According to the hotel article below, which company will be in charge of the property's lobby design?
#### Extract ####
The hotel is designed to appeal to baseball fans, but its aesthetic and ties to the city of Chicago make it a destination all year long.

Play Ball

Nordness showed his Chicago roots in referencing Zachary Taylor Davis, calling him the “Frank Lloyd Wright of stadium architects.” By naming the property after Davis, the hotel tips its hat to landmark historic buildings, and Chicago as a whole for its reputation as a city for architecture. The hotel plans on opening April 2, 2018 to coincide with the start of the baseball season, and will be managed by Pivot Hotels & Resorts, the lifestyle division of Davidson Hotels & Resorts. Designer Studio K will be in charge of the property’s lobby design, while the Stantec architecture group will handle the building’s construction.

Nordness said the hotel is coming together at the right time. The biggest development trend taking place in the city, according to Nordness, is a major shift in corporate headquarters from the suburbs to downtown. “There is a great influx of people moving to stay here,” he said. “I’ve lived here for 25 years now, and the neighborhoods and restaurant culture are more vibrant than they’ve ever been.”

On the supply side, Nordness said that compared to other major convention cities, such as Orlando and Las Vegas, Chicago’s supply increases have been sorely needed.

“There is a lot of supply coming to the market over the next 18 months; that is no secret, but developers are cognizant of that. I’m neutral in the short term, bullish in the long term,” Nordness said. “We like the fundamentals and the trends. Chicago gets a lot of press around crime, and while that’s definitely an issue the city needs to resolve, and is working to, the story is also thriving, which is at odds with that trend.”
#### Data below ####
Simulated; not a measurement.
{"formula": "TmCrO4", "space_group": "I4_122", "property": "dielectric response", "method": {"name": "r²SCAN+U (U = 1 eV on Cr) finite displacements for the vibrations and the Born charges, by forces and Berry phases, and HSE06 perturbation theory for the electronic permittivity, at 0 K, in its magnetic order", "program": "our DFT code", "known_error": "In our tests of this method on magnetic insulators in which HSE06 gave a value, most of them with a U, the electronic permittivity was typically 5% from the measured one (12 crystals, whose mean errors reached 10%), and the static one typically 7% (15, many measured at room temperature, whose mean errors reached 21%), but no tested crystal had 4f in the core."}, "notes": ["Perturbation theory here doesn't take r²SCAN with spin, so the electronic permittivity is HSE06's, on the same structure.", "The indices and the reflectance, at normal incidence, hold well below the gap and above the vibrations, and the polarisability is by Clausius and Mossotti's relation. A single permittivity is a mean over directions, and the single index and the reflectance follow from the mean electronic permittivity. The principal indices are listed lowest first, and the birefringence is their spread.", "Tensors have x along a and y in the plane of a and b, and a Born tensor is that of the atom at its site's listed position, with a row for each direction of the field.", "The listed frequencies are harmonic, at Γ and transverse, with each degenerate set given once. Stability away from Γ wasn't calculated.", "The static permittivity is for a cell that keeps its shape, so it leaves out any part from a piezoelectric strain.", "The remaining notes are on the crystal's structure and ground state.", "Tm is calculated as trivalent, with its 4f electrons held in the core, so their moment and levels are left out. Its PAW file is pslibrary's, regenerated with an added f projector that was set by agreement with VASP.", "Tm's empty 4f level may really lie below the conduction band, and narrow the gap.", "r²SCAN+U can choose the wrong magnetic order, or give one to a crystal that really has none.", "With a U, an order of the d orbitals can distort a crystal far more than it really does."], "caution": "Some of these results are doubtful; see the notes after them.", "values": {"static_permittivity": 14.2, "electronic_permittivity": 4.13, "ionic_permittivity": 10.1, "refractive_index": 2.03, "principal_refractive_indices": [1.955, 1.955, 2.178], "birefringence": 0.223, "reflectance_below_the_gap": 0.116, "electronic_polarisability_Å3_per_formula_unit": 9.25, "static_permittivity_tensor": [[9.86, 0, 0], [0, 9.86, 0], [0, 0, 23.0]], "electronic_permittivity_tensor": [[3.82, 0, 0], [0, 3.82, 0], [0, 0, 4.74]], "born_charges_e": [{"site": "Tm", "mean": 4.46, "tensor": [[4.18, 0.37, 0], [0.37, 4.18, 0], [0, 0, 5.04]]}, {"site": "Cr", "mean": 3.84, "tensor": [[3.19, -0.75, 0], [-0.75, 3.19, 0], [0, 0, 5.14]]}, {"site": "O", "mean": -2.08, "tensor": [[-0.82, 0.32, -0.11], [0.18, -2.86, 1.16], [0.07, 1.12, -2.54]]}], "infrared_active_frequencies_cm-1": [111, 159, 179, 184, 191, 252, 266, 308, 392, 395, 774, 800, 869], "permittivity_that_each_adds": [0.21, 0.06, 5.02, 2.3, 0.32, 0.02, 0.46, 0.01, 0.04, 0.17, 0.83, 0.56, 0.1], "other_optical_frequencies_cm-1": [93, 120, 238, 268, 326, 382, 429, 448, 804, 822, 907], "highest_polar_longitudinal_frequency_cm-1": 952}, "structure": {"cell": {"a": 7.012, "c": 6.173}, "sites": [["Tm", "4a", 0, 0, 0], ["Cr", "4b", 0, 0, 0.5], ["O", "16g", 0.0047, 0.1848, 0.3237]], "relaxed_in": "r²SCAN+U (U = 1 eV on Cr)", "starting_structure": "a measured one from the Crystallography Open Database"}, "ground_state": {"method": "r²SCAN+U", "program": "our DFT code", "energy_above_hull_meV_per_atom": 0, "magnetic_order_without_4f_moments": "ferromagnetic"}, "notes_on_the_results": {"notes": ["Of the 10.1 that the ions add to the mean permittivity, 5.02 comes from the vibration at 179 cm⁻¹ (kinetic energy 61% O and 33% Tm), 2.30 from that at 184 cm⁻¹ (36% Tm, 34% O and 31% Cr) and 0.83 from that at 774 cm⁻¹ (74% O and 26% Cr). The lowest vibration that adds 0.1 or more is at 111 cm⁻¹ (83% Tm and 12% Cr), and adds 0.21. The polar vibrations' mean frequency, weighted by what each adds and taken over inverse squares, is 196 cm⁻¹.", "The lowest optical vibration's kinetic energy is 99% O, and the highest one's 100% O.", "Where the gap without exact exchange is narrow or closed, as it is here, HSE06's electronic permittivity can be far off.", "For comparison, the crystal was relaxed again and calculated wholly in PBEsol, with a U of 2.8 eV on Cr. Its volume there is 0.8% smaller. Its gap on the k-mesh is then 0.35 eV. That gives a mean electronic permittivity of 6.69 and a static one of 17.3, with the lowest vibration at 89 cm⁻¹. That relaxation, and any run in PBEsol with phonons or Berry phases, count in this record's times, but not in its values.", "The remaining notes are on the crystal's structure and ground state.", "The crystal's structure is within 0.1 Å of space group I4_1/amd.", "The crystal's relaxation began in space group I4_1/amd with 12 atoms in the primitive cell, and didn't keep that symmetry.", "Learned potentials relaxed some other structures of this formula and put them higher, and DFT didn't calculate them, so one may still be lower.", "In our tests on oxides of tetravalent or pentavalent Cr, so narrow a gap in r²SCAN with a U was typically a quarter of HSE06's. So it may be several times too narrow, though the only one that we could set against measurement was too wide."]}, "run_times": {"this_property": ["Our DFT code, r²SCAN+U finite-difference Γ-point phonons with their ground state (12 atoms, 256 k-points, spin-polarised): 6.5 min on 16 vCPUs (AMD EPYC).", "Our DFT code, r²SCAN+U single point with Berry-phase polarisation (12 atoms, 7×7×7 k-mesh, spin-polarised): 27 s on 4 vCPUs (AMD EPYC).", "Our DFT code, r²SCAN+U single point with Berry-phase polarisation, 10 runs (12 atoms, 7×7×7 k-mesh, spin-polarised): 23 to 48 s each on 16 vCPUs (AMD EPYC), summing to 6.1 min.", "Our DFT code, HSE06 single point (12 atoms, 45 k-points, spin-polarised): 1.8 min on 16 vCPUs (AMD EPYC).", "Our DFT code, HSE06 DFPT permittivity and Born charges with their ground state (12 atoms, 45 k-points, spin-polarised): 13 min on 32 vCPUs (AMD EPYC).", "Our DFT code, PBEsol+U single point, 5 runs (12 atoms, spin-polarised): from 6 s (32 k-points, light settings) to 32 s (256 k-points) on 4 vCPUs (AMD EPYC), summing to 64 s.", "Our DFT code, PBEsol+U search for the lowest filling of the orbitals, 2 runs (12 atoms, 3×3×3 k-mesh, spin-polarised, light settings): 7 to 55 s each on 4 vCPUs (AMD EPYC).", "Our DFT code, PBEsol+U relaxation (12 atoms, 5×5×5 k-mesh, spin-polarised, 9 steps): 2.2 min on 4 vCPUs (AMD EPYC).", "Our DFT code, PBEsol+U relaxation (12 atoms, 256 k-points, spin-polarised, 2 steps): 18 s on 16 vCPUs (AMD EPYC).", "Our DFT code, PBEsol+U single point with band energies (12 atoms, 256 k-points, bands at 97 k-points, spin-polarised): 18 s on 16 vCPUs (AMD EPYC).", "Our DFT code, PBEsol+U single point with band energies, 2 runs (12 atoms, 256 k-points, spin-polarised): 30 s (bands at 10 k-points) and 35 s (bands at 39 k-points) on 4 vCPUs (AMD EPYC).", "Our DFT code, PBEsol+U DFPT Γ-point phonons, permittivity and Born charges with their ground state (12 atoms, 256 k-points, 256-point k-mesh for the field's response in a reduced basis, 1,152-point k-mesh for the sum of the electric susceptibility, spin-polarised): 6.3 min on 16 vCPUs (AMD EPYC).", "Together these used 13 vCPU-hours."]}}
####
### Exercise response
Designer Studio K